EDDM¶
Early Drift Detection Method.
EDDM (Early Drift Detection Method) aims to improve the detection rate of gradual concept drift in DDM, while keeping a good performance against abrupt concept drift.
This method works by keeping track of the average distance between two errors instead of only the error rate. For this, it is necessary to keep track of the running average distance and the running standard deviation, as well as the maximum distance and the maximum standard deviation.
The algorithm works similarly to the DDM algorithm, by keeping track of statistics only. It works with the running average distance (\(p_i'\)) and the running standard deviation (\(s_i'\)), as well as \(p'_{max}\) and \(s'_{max}\), which are the values of \(p_i'\) and \(s_i'\) when \((p_i' + 2 * s_i')\) reaches its maximum.

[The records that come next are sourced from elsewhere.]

{"formula": "hydroxylated α-Al2O3(0001), with 15.3 bridging OH per nm²", "case": "Si atom (bonded to 2 H and 2 I, and to O of the surface) of intact adsorbed SiH2I2, coverage 0.73 per nm²", "xc": "r2SCAN on r2SCAN+rVV10 geometries", "ground-state q_Bader(Si) [e]": 2.50, "atoms-in-molecules (AIM) charge on Si with the core vacancy present and its charge counted [e]": 1.62, "Bader electron gain ΔN of the adsorbate in response to core ionization (overestimates the transferred charge)": 0.25}
{"formula": "NH2/NH-terminated a-Si3N4 (4.3 and 4.3 groups/nm², respectively) following N–H* + WF6(g) → N–WF5* + HF(g)", "case": "H2 adsorbed, 1.16 nm² cell", "xc": "r2SCAN+rVV10", "remark": "not checked against measurements; one patch of a glass that a learned potential made; the precursor's own reaction is doubtful; the slab has a lower form", "energy change on adsorption of the intact molecule (negative if bound) [eV]": -0.09}
{"formula": "adsorbed F atoms on γ-TiAl(110) with Al termination", "case": "1.37 nm² cell", "xc": "r2SCAN+rVV10//rev-vdW-DF2", "remark": "not checked against measurements; the slab's lower magnetic state isn't used", "ΔE_f per adsorbate at 0.7 nm^-2 vs. F2(g), mean [eV]": -4.32, "ΔE_f per adsorbate at 11.0 nm^-2 vs. F2(g), mean [eV]": -4.64}
{"formula": "P substituting for Co at the coincidence interface of Si-terminated CoSi2(111) with β-Si3N4(0001)", "case": "one solute atom per 0.49 nm², matched at 4:1 surface cells, rotated by 0°, Si3N4 strained by -1.2% and -1.2%", "xc": "RPBE", "remark": "the same calculation in r2SCAN missed its lab check; an idealized interface, with no sites tried inside the Si3N4; the fracture surfaces are metastable", "free-surface minus interface segregation energy per solute atom (Rice-Wang, negative = embrittling), with the solute on the CoSi2 fracture surface [eV]": -0.36}
{"formula": "Si(nPr)Cl3 adsorbed on hydroxylated monoclinic ZrO2(-111), with 4.5 bridging OH per nm²", "case": "coverage 0.75 per nm², intact", "xc": "r2SCAN+rVV10", "remark": "not checked against measurements; partly dissociated, with a bond stretched by over 18%; at best metastable, as a reacted form is lower in r2SCAN+rVV10; a bond of the surface opens", "adsorption energy (negative if bound) [eV]": -2.04}
{"formula": "amorphous In2O3", "case": "O atom (bonded to 4 In; 3.31 Å from the defect) at interstitial H (charge -1; as a hydroxyl; nearest metals In at 2.3 Å, In at 2.6 Å, In at 2.7 Å, In at 2.8 Å and In at 3.0 Å)", "xc": "HSE06 on r2SCAN geometries", "remark": "such values missed their lab check; a learned potential made the glass; it may ionize in a larger cell; metals trap two of the electrons, and in HSE06 such forms are almost never as stable as charge +1; includes a lasting rearrangement of the glass", "electric quadrupole coupling constant C_Q of the O-17 nucleus [MHz]": -1.35}
{"formula": "free-standing wz-GaN(0001) (bulk space group P6_3mc, thickness of 7 cation layers)", "case": "bare", "xc": "r2SCAN+rVV10", "remark": "not checked against measurements", "average M–N_3c bond length on the negative polar face [Å]": 1.87, "mean net atomic charge from Bader analysis for nitrogen bonded to 3 cations on the face at the negative end of the polarisation [e]": -1.40}
{"formula": "the gas-phase dissociation RhCl(CO)3⁻ → Rh(CO)3 + Cl⁻", "xc": "ωB97M-V//ωB97X-D3(BJ)", "remark": "not checked against measurements", "E_diss at 0 K [eV]": 1.57}
{"formula": "LaF3 (0001)", "case": "reaction La(N2H4)* + 3 F* → La vacancy + LaF3(N2H4)(g) at a top La atom (originally bonded to 9 F), 1.33 nm² cell", "xc": "ωB97M-V//r2SCAN+rVV10", "remark": "not checked against measurements", "energy required for desorption of the etch product [eV]": 6.47}
{"formula": "polar orthorhombic (Pca21) Hf0.5Zr0.5O2 with Ge on 6.25% of the cation sites", "case": "(111) film at +1% biaxial strain, one quasi-random Hf15Zr15Ge2O64 cell, uniform polarization reversal with the polar and spacer layers swapping roles", "xc": "HSE06 on r2SCAN+rVV10 geometries", "remark": "another path to the same state is lower", "theoretical band gap (at the transition state) [eV]": 5.8}
{"formula": "RuAl", "sg": "Pm-3m", "case": "cleavage on the (100) plane, cut between atomic planes 1.49 Å apart, with Ru outermost on one side and Al on the other", "xc": "r2SCAN", "remark": "r2SCAN probably overstates the clean faces' magnetism", "normal traction T_n at rigid opening δ = 0.15 Å [GPa]": 17.3, "normal traction T_n at rigid opening δ = 0.3 Å [GPa]": 28.6, "normal traction T_n at rigid opening δ = 0.45 Å [GPa]": 35.1, "normal traction T_n at rigid opening δ = 0.6 Å [GPa]": 36.8, "normal traction T_n at rigid opening δ = 0.67 Å [GPa]": 37.0, "normal traction T_n at rigid opening δ = 0.8 Å [GPa]": 36.3}
{"formula": "gaseous CHFI", "case": "name: fluoroiodomethyl radical", "xc": "CCSD(T)//ωB97X-D3(BJ)", "adiabatic IE [eV]": 8.06}
{"formula": "otherwise H-passivated Si(001)-2×1 surface", "case": "reaction NH3(g) → NH2* + H* (dissociative adsorption) at neighbouring atoms of two dimers in one row (bare Si and bare Si), 2.36 nm² cell", "xc": "r2SCAN+rVV10", "remark": "this method missed its lab check on barriers", "E_a from the adsorbed state [eV]": 0.39, "ΔE‡ measured from the infinitely separated reactants [eV]": -0.94, "reverse barrier [eV]": 1.58}
{"formula": "alpha-quartz SiO2", "sg": "P3221", "case": "Ga on Si's site, net spin 2 μB at charge +1 and 1 μB at charge 0, in a metastable form at charge 0", "xc": "HSE06", "remark": "from an extrapolated curve; such barriers missed their lab check, and real ones can be far lower", "E_b,p (classical, CC diagram, q = 0 before capture) [eV]": 0.17, "Marcus barrier for hole capture in charge state 0 [eV]": 0.18}
{"formula": "interfacial Si vacancy (V_Si) at SiO2/Si(001), model 3", "case": "4.8 Å into the Si from interface 2, at a site bonded to 4 Si, Fermi level at the VBM of Si, against Si", "xc": "HISS", "remark": "one site in one model; not converged with the cell's size; not checked against measurements", "defect formation energy E_f for q = +2 [eV]": 3.79}
{"formula": "the reaction Zn(C2H5)F* → ZnF* + C2H5* on Ir(111)", "xc": "r2SCAN+rVV10//rev-vdW-DF2", "remark": "this method puts whole depositions too far uphill", "reaction energy with each species adsorbed separately [eV]": -0.77}
{"formula": "dissociative electron attachment to gas-phase SiH2ClI yielding SiHClI⁻ + H", "xc": "ωB97M-V//ωB97X-D3(BJ)", "remark": "not checked against measurements", "thermodynamic energy threshold E_thr at 0 K [eV]": 1.12}
{"formula": "MgO", "case": "Sb substituting for Mg, charge +3", "xc": "HSE06", "direction-independent on-site spring constant k of antimony [eV/Å²]": 44.2}
{"formula": "beta-SiC", "case": "Te substituting for C", "xc": "DD-RSH-CAM", "remark": "this charge state isn't settled", "shortest Te–Si separation, defect charge 0 [Å]": 2.37, "displacement of Te from the lattice site in charge state 0 [Å]": 0.02}
{"formula": "amorphous In-Ga mixed oxide with a molar In-to-Ga ratio of 2:1", "case": "O atom (bonded to 2 In and 2 Ga; 3.90 Å from the defect) at interstitial H (charge +1; as a hydroxyl; nearest metals In at 2.5 Å, In at 2.6 Å, Ga at 2.6 Å, In at 2.6 Å and In at 2.7 Å)", "xc": "HSE06 on r2SCAN geometries", "remark": "such values missed their lab check; a learned potential made the glass", "electric quadrupole coupling constant C_Q of the O-17 nucleus [MHz]": 2.06}
{"formula": "the aqueous cleavage of the Si-N bond of Si(NH2)3-N(CH3)SiH3 (a cluster model of SiCN) by water (helped by H3PO4)", "case": "3 further explicit waters, etchant at 1 mol/L, associative path", "xc": "LC-ωPBE-D3(BJ)/SMD//B3LYP-D4", "remark": "this method missed its lab check; in ωB97M-V/SMD it lies below a neighboring minimum, so is no barrier from that side", "Gibbs free energy of the fifth transition state (2 H transfers) relative to the separated reactants at 25 °C [kJ mol⁻¹]": -70.4, "Gibbs energy of the seventh transition state relative to the separated reactants (H transfer, 25 °C) [kJ/mol]": -56.8, "Gibbs energy of the eighth transition state relative to the separated reactants (H transfer, 25 °C) [kJ/mol]": -54.5}
{"formula": "HfO2-on-SiO2 dielectric stack on the (001) surface of silicon", "case": "O atom (bonded to 2 Si at 1.59 to 1.65 Å with an angle of 157°; 2.5 Å from the defect's centre; at the Si/SiO2 interface at the channel's upper face) at interstitial H (charge +1; 0.7 Å into the Si from the Si/SiO2 interface at the channel's upper face) in a stack", "xc": "HSE06 ΔSCF", "remark": "atoms' shifts narrowly missed their lab check; one small model of the interface", "defect-induced shift in the O 1s binding energy of the same atom [eV]": 0.86}
{"formula": "Zn_W in free-standing monolayer 2H-WSe2", "xc": "rev-vdW-DF2", "remark": "not checked against measurements", "E_form (neutral, hcp Zn and bcc W references) [eV]": 4.08}
{"formula": "Sc/F co-substituted rutile TiO2 (2 Ti-site Sc and 2 O-site F per 8 f.u.)", "case": "lowest arrangement found, stress-free, space group P1, the ideal rutile cell's axes a ≤ b, single domain at 0 K and fixed strain", "xc": "LDA", "remark": "the same calculation in r2SCAN+rVV10 missed its lab check; the cell is polar, so this may be a frozen ferroelectric's response; undoped rutile TiO2 comes out much too soft", "a-axis large-signal dielectric constant κ for a ±1 MV/cm field swing": 65.3, "induced polarization along the a axis at 1 MV/cm for the stiffer field polarity [μC/cm²]": 5.53, "energy-storage density W at E = 1 MV/cm (E ∥ a, stiffer sense) [J/cm³]": 2.74, "P_ind at 1 MV/cm along the more polarizable of +a and −a [μC/cm²]": 5.85, "stored energy density at 1 MV/cm along a (softer field polarity) [J/cm³]": 2.95}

First-principles data

[DFT-HSE06] trigonal ordered InP₀.₇₅As₀.₂₅ in P3m1, #156, Ge substitutional on In (site 4 of 8), 1 in 24: calculated maximum bandgap in the neighbourhood of the Fermi energy = 0.447 eV, calculated highest occupied to lowest unoccupied eigenvalue gap = 0.000 eV
[mBJ] tetragonal ordered In₀.₇₅Al₀.₂₅P in I4̄2m, #121, Pb substitutional on In (site 1 of 2), 1 in 12: calculated maximum bandgap in the neighbourhood of the Fermi energy = 1.063 eV, calculated highest occupied to lowest unoccupied eigenvalue gap = 0.000 eV; vs measured: In0.75Al0.25P (alloy, P63mc): band gap = 2.05 eV (nanostructure, 300 K, cathodoluminescence)
[SOGGA11] monoclinic Rb₂CN₂ in C2/m, #12: calculated maximum bandgap in the neighbourhood of the Fermi energy = 4.650 eV, calculated highest occupied to lowest unoccupied eigenvalue gap = 4.650 eV
[DFT-HSE06] orthorhombic ordered W₀.₂₅Mo₀.₇₅SSe in Pmm2, #25, P substitutional on Se (next to 3 Mo), 1 in 8: calculated maximum bandgap in the neighbourhood of the Fermi energy = 0.749 eV, calculated highest occupied to lowest unoccupied eigenvalue gap = 0.000 eV
[DFT-HSE06] PbCdSeTe in R3m: calculated maximum bandgap in the neighbourhood of the Fermi energy = 1.963 eV, calculated highest occupied to lowest unoccupied eigenvalue gap = 1.963 eV
[DFT-HSE06] monoclinic CaV₂O₆ in C2/m, #12, Te substitutional on vanadium, 16.7% Te: calculated maximum bandgap in the neighbourhood of the Fermi energy = 2.654 eV, calculated highest occupied to lowest unoccupied eigenvalue gap = 1.159 eV, net magnetic moment of the simulation cell (spin only) = 1 μB, largest single-site spin moment (m_max) = 0.210 μB
[DFT-HSE06] orthorhombic BaCaZnP₂ in Cmc2₁, #36, Lu substitutional on Ca, 1 in 12: calculated maximum bandgap in the neighbourhood of the Fermi energy = 1.100 eV, calculated highest occupied to lowest unoccupied eigenvalue gap = 0.000 eV
[TASK] monoclinic Ti₃SnO₈ in P2, #3, As substitutional on O (site 2 of 4), 1 in 16: calculated maximum bandgap in the neighbourhood of the Fermi energy = 1.405 eV, calculated highest occupied to lowest unoccupied eigenvalue gap = 0.000 eV
[DD-r2SCANH] monoclinic Cd₅ZnS₃Te₃ in Cm, #8, neutral S on the Te site (site 3 of 3), 36-atom cell: calculated maximum bandgap in the neighbourhood of the Fermi energy = 1.905 eV, calculated highest occupied to lowest unoccupied eigenvalue gap = 1.905 eV
[r2SCAN+rVV10] orthorhombic Ga₅As₃Se₃ in Pmm2, #25: calculated maximum bandgap in the neighbourhood of the Fermi energy = 0.946 eV, calculated highest occupied to lowest unoccupied eigenvalue gap = 0.946 eV; vs measured: Ga2.5As1.5Se1.5 (alloy, sphalerite, F-43m): band gap = 1.6 eV (conductivity and Hall vs temperature)
[DFT-HSE06] 3R-ScCuO₂: calculated maximum bandgap in the neighbourhood of the Fermi energy = 3.603 eV, calculated highest occupied to lowest unoccupied eigenvalue gap = 3.603 eV; vs measured: optical gap = 3.88 eV (3-layer polytype, powder, UV-vis absorption spectra)
[WC] tetragonal zircon BiVO4 in I41/amd, Ag substituting for Bi, 1 in 8: calculated maximum bandgap in the neighbourhood of the Fermi energy = 2.315 eV, calculated highest occupied to lowest unoccupied eigenvalue gap = 0.185 eV
[DD-r2SCANH] tetragonal RaHN in I4mm, #107, C substitutional on N, 1 in 8 (remark: doubtful): calculated maximum bandgap in the neighbourhood of the Fermi energy = 1.126 eV
[mTASK] monoclinic Al₂Te₃ in Cc, #9, Pb substitutional on Al (site 2 of 2), 1 in 24: calculated maximum bandgap in the neighbourhood of the Fermi energy = 2.222 eV, calculated highest occupied to lowest unoccupied eigenvalue gap = 0.000 eV; vs measured: undoped Al2Te3 (phase not stated): band gap = 2.4 eV
[r2SCAN+SOC] monoclinic Cd₂HgS₃ in Cm, #8: calculated maximum bandgap in the neighbourhood of the Fermi energy = 0.961 eV, calculated highest occupied to lowest unoccupied eigenvalue gap = 0.961 eV
[DSH] monoclinic ordered Mg₀.₂₅Zn₀.₇₅S₀.₈₇₅Se₀.₁₂₅ in Pm, #6, P substitutional on S (site 1 of 7), 1 in 14 (remark: doubtful): calculated maximum bandgap in the neighbourhood of the Fermi energy = 1.748 eV, net magnetic moment of the simulation cell (spin only) = 1 μB, largest single-site spin moment (m_max) = 0.399 μB
[DFT-r2SCAN] monoclinic Pb₂CoWO₆ in C2/m, #12, Fe substitutional on Co, 1 in 4 (remark: not the ground state): calculated maximum bandgap in the neighbourhood of the Fermi energy = 0.771 eV, calculated highest occupied to lowest unoccupied eigenvalue gap = 0.000 eV
[vdW-DF-cx] trigonal TiSnS₄ in P3m1, #156, neutral S on the Sn site (site 2 of 2), 36-atom cell: calculated maximum bandgap in the neighbourhood of the Fermi energy = 0.419 eV, calculated highest occupied to lowest unoccupied eigenvalue gap = 0.419 eV
[rMS-RPBEl] chalcopyrite CuBS₂: calculated maximum bandgap in the neighbourhood of the Fermi energy = 1.896 eV, calculated highest occupied to lowest unoccupied eigenvalue gap = 1.896 eV; vs measured: band gap = 3.61 eV (powder, UV-Vis diffuse reflectance)
[DFT-r2SCAN] rhombohedral ordered Cs₁.₅Na₁.₅As in R3̄m, #166, Mg substitutional on Na, 1 in 12: calculated maximum bandgap in the neighbourhood of the Fermi energy = 0.490 eV, calculated highest occupied to lowest unoccupied eigenvalue gap = 0.000 eV
[DFT-HSE06] rhombohedral Ga₃Al₄P₄As₃ in R3m, #160, neutral As on the Ga site (site 1 of 3), 42-atom cell: calculated maximum bandgap in the neighbourhood of the Fermi energy = 0.729 eV, calculated highest occupied to lowest unoccupied eigenvalue gap = 0.729 eV
[r2SCANh] ZrSSe in P63mc, neutral O interstitial, 24-atom cell: calculated maximum bandgap in the neighbourhood of the Fermi energy = 1.532 eV, calculated highest occupied to lowest unoccupied eigenvalue gap = 1.532 eV; vs measured: undoped ZrSSe (alloy, P-3m1): band gap = 1.32 eV (optical absorption)
[DFT-PBEsol] rhombohedral La₂TeH₄ in R3̄m, #166: calculated maximum bandgap in the neighbourhood of the Fermi energy = 1.778 eV, calculated highest occupied to lowest unoccupied eigenvalue gap = 1.778 eV
[DFT-r2SCAN] monoclinic CsAuZnSe₂ in C2/m, #12, neutral Cs monovacancy, 30-atom cell: calculated maximum bandgap in the neighbourhood of the Fermi energy = 2.330 eV, calculated highest occupied to lowest unoccupied eigenvalue gap = 0.000 eV
[DFT-HSE06] orthorhombic BaCaCdSb₂ in Cmc2₁, #36, Ag substitutional on Cd, 1 in 6 (remark: doubtful: the k-mesh, or the interpolation on it, may be too coarse): calculated maximum bandgap in the neighbourhood of the Fermi energy = 0.664 eV
[DD-PBE0] MgMoN2 in P63/mmc: calculated maximum bandgap in the neighbourhood of the Fermi energy = 1.153 eV, calculated highest occupied to lowest unoccupied eigenvalue gap = 1.153 eV
[DFT-PBEsol] monoclinic ordered Cs₀.₅Rb₀.₅TlI₂ in P2/m, #10, neutral Rb monovacancy, 32-atom cell: calculated maximum bandgap in the neighbourhood of the Fermi energy = 2.775 eV, calculated highest occupied to lowest unoccupied eigenvalue gap = 0.000 eV
[OFR2] rhombohedral Al₄C₃, Br substitutional on C (5-fold site), 1 in 27: calculated maximum bandgap in the neighbourhood of the Fermi energy = 1.485 eV, calculated highest occupied to lowest unoccupied eigenvalue gap = 0.000 eV; vs measured: undoped Al4C3 (R-3m): band gap = 2.3 eV (single crystal, optical absorption)
[HISS] NiWO4 in P2/c (remark: not the ground state): calculated maximum bandgap in the neighbourhood of the Fermi energy = 4.513 eV, calculated highest occupied to lowest unoccupied eigenvalue gap = 4.513 eV, largest single-site spin moment (m_max) = 1.782 μB; vs measured: band gap = 3.0 eV (monoclinic wolframite, powder, 300 K, optical absorption), ordered moment = 2.25 μB (single crystal, for Ni, single-crystal neutron diffraction)
[DFT-HSE06] monoclinic Mg₂MnSe₃ in Cm, #8 (remark: not the ground state): calculated maximum bandgap in the neighbourhood of the Fermi energy = 2.831 eV, calculated highest occupied to lowest unoccupied eigenvalue gap = 2.831 eV, largest single-site spin moment (m_max) = 4.499 μB
[DFT-HSE06] BaRhSbO6 in P312, Pd substituting for Rh, 1 in 6: calculated maximum bandgap in the neighbourhood of the Fermi energy = 0.836 eV, calculated highest occupied to lowest unoccupied eigenvalue gap = 0.000 eV, net magnetic moment of the simulation cell (spin only) = 11 μB, largest single-site spin moment (m_max) = 1.157 μB
[DFT-PBEsol] monoclinic NaGeSbO₅ in C2/c, #15, Al substitutional on Ge, 1 in 6: calculated maximum bandgap in the neighbourhood of the Fermi energy = 2.263 eV, calculated highest occupied to lowest unoccupied eigenvalue gap = 0.000 eV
Calculated properties

rhombohedral Ni<sub>2</sub>TiZrGe<sub>2</sub> (R3m, no. 160) by DFT (PBEsol) -> formation energy -0.78 eV per atom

First-principles data

Q: What does HISS give for SnCuNb (P63/mmc, #194) (remark: doubtful: the run may have ended in a false, metastable or unconverged electronic or spin state)?
A: The frequency of the lowest Γ-point optical mode (negative values denote imaginary frequencies) is -151.7 cm-1.

Q: What does GGA-PBEsol give for In2AuBaGe (I4mm, #107)?
A: The density of electronic states g(E) within roughly 0.2 eV on either side of the Fermi level is 0.338 states/eV per atom, the arithmetic mean of the Voigt and Reuss shear moduli is 25.06 GPa, the VRH Young's modulus is 65.76 GPa, the C11 is 76.65 GPa, the C12 is 44.50 GPa and the C13 is 48.56 GPa.

Q: What does optB88-vdW give for LuOBr (lutetium oxybromide) (P4/nmm, #129)?
A: The theoretical bandgap is 4.20 eV.

Task: estimate the HISS result for Ru2Ga3 (I4/mmm) (+0.75% uniaxial strain along [100]).
Answer: density of electronic states g(E) within roughly 0.2 eV on either side of the Fermi level 0.231 states/eV per atom, strain energy per atom 0.611 meV per atom and uniaxial stress σ (positive in tension) 1.946 GPa

Q: What does PBEsol+DMFT give for InNiLa2C (P4/mmm, #123)?
A: The maximum PM-phase persistent d-shell moment is 0.108 μ_B, the maximum instantaneous local moment of a d shell is 1.096 μ_B and the quasiparticle mass enhancement factor m*/mb is 1.103.

Task: estimate the TM result for Rh3W (P63/mmc, #194).
Answer: theoretical bandgap 0.00 eV

Q: What does r²SCAN give for Cu2CdSiSe4 (Pmn21) (+2.25% shear strain between [100] and [001])?
A: The strain energy per atom is 0.802 meV per atom and the τ is 0.510 GPa.

Task: estimate the LAK result for IrRhZnAl (F-43m).
Answer: density of electronic states g(E) within roughly 0.2 eV on either side of the Fermi level 0.232 states/eV per atom and average Fermi velocity 9.900 10⁵ m/s

Q: What does SCAN0 give for IrAsTe (Pmn21, #31)?
A: The theoretical smallest direct gap is 2.844 eV.

Q: What does r²SCAN give for AlGa2ZnBa (I-4m2, #119) (+2% axial strain in the [001] direction)?
A: The unit cell dimension a is 4.425 Å, the length of lattice vector c is 11.37 Å, the ρ is 5.507 g/cm^3, the mean distance to the closest neighbouring atom is 2.812 Å, the smallest first-neighbour distance of aluminum is 2.662 Å and the maximum distance from Al to its first-shell neighbors is 2.662 Å.

Q: What does r²SCAN+D3(BJ) give for ReTaS3Te (P3m1, #156)?
A: The frequency of the lowest Γ-point optical mode (negative values denote imaginary frequencies) is 27.23 cm-1.

Task: estimate the HSE12 result for CV2 (P-3m1).
Answer: average volume per atom 10.4 Å3/atom
Experimentally, CV2 (Pbcn) has a volume of 10.99 Å³/atom (diffraction).

Task: estimate the r²SCAN result for B2AsP (Pmc21, #26).
Answer: ρ 4.193 g/cm^3, mean distance to the closest neighbouring atom 1.984 Å, mean nearest-neighbour (NN) distance of phosphorus for a coordination number of 4 1.973 Å and mean nearest-neighbour (NN) distance of arsenic for a coordination number of 4 2.062 Å

Q: What does r²SCAN give for Zn4Ag2Au4SrBa (C2/m, #12) (remark: without LO-TO splitting)?
A: The highest Γ-point phonon frequency is 175 cm-1.

Q: What does PET-MAD-S 1.6 (machine-learned potential) give for SnCuSbTe (R3m, #160) (remark: without LO-TO splitting)?
A: The highest Γ-point phonon frequency is 195 cm-1.

Task: estimate the HSE result for Cd3MgS2Se2 (Fmm2, #42).
Answer: theoretical bandgap 2.24 eV

Q: What does TM give for GaRhTiMg (F-43m, #216)?
A: The average volume per atom is 14.8 Å3/atom.

Q: What does PET-OMAD-S (machine-learned potential) give for CaTlSbBr3Cl3 (P1)?
A: The average volume per atom is 33.5 Å3/atom.

Q: What does GGA-PBEsol give for Ti3C2 (R-3c, #167) (in the unit cell of Mo3C2)?
A: The ρ(300 K) is 46.1 μΩ·cm.

Task: estimate the MACE-MPA-0 (machine-learned potential) result for LiIr2 (Fd-3m).
Answer: vL (polycrystal) 3.658 km/s, polycrystalline shear wave velocity 1.741 km/s and θD^el 231.5 K

Task: estimate the GGA-PBEsol result for ordered Hf0.25Ti0.75C (Cmmm, #65).
Answer: B0 259 GPa

Q: What does rev-vdW-DF2 give for NaSrBa2 (F-43m, #216) (in the unit cell of Ba2SrCa)?
A: The density of electronic states g(E) within roughly 0.2 eV on either side of the Fermi level is 1.488 states/eV per atom.

Q: What does r²SCAN give for AlInPSb (R3m, #160)?
A: The frequency of the lowest Γ-point optical mode (negative values denote imaginary frequencies) is 59.90 cm-1, the orientation-averaged phonon thermal conductivity at 300 K is 14.78 W/m-K, the κph(300 K) perpendicular to the c axis is 16.16 W/m-K, the κL along the c axis at 300 K is 12.02 W/m-K and the mean κ_lat of the monoisotopic crystal at T = 300 K is 14.85 W/m-K.

Task: estimate the PET-OMAD-S (machine-learned potential) result for L10 AuCu (P4/mmm) (-1% uniaxial strain along [100]) (remark: without LO-TO splitting).
Answer: highest Γ-point phonon frequency 198 cm-1

Task: estimate the MACE-MPA-0 (machine-learned potential) result for Al3BN2P2 (P3m1, #156).
Answer: C44 54.23 GPa, Hill-averaged Poisson ratio 0.288, empirically estimated Vickers hardness 8.820 GPa, vL (polycrystal) 8.317 km/s, polycrystalline shear wave velocity 4.539 km/s and θD^el 636.1 K

Task: estimate the WC result for Ag2RuSc3 (P4/mmm, #123) (+2% axial strain in the [001] direction).
Answer: density of electronic states g(E) within roughly 0.2 eV on either side of the Fermi level 0.746 states/eV per atom

Task: estimate the r²SCAN result for Zn3SbI3 (Pm).
Answer: hole effective mass (harmonic mean over directions) 0.273 m0

Q: What does WC give for Zn2ZrCd (P4/mmm, #123)?
A: The theoretical bandgap is 0.00 eV.

Q: What does r²SCAN+rVV10 give for 1T-palladium disulfide (in the unit cell of PdSe2)?
A: The density of electronic states g(E) within roughly 0.2 eV on either side of the Fermi level is 0.270 states/eV per atom and the average Fermi velocity is 3.140 10⁵ m/s.

Q: What does LDA (VWN) give for Pt3Se4Te2 (C2/m, #12)?
A: The density of electronic states g(E) within roughly 0.4 eV on either side of the Fermi level is 0.333 states/eV per atom.

Task: estimate the MACE-MPA-0 (machine-learned potential) result for SnSi2 (Imma, #74) ((001) biaxial strain, ε = -2.25%).
Answer: strain energy per atom 6.372 meV per atom and ⟨σ∥⟩ (tension positive) -1.860 GPa

Task: estimate the r²SCAN result for CuTiZr2 (P4/mmm, #123).
Answer: ρ(300 K) 42.6 μΩ·cm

Like DDM, there are two threshold values that define the borderline between no change, warning zone, and drift detected. These are as follows:
-
if \((p_i' + 2 * s_i')/(p'_{max} + 2 * s'_{max}) < \alpha\) -> Warning zone
-
if \((p_i' + 2 * s_i')/(p'_{max} + 2 * s'_{max}) < \beta\) -> Change detected
\(\alpha\) and \(\beta\) are set to 0.95 and 0.9, respectively.
Input: value
must be a binary signal, where 1 indicates error. For example, if a classifier's prediction \(y'\) is right or wrong w.r.t the true target label \(y\):
-
0: Correct, \(y=y'\)
-
1: Error, \(y \neq y'\)
Attributes¶
-
change_detected
Concept drift alarm. True if concept drift is detected.
-
warning_detected
Warning zone alarm. Indicates if the drift detector is in the warning zone. Applicability depends on each drift detector implementation. True if the change detector is in the warning zone.
Examples¶
>>> import numpy as np
>>> from river.drift import EDDM
>>> np.random.seed(12345)
>>> eddm = EDDM()
>>> # Simulate a data stream as a normal distribution of 1's and 0's
>>> data_stream = np.random.randint(2, size=2000)
>>> # Change the data distribution from index 999 to 1500, simulating an
>>> # increase in error rate (1 indicates error)
>>> data_stream[999:1500] = 1
>>> # Update drift detector and verify if change is detected
>>> for i, val in enumerate(data_stream):
... in_drift, in_warning = eddm.update(val)
... if in_drift:
... print(f"Change detected at index {i}, input value: {val}")
Change detected at index 53, input value: 1
Change detected at index 121, input value: 1
Change detected at index 185, input value: 1
Change detected at index 272, input value: 1
Change detected at index 336, input value: 1
Change detected at index 391, input value: 1
Change detected at index 571, input value: 1
Change detected at index 627, input value: 1
Change detected at index 686, input value: 1
Change detected at index 754, input value: 1
Change detected at index 1033, input value: 1
Methods¶
clone
Return a fresh estimator with the same parameters.
The clone has the same parameters but has not been updated with any data. This works by looking at the parameters from the class signature. Each parameter is either - recursively cloned if it's a River classes. - deep-copied via copy.deepcopy
if not. If the calling object is stochastic (i.e. it accepts a seed parameter) and has not been seeded, then the clone will not be idempotent. Indeed, this method's purpose if simply to return a new instance with the same input parameters.
reset
Reset the change detector.
update
Update the change detector with a single data point.
Parameters
- value (numbers.Number)
Returns
tuple: A tuple (drift, warning) where its elements indicate if a drift or a warning is detected.
References¶
-
Early Drift Detection Method. Manuel Baena-Garcia, Jose Del Campo-Avila, Raúl Fidalgo, Albert Bifet, Ricard Gavalda, Rafael Morales-Bueno. In Fourth International Workshop on Knowledge Discovery from Data Streams, 2006. ↩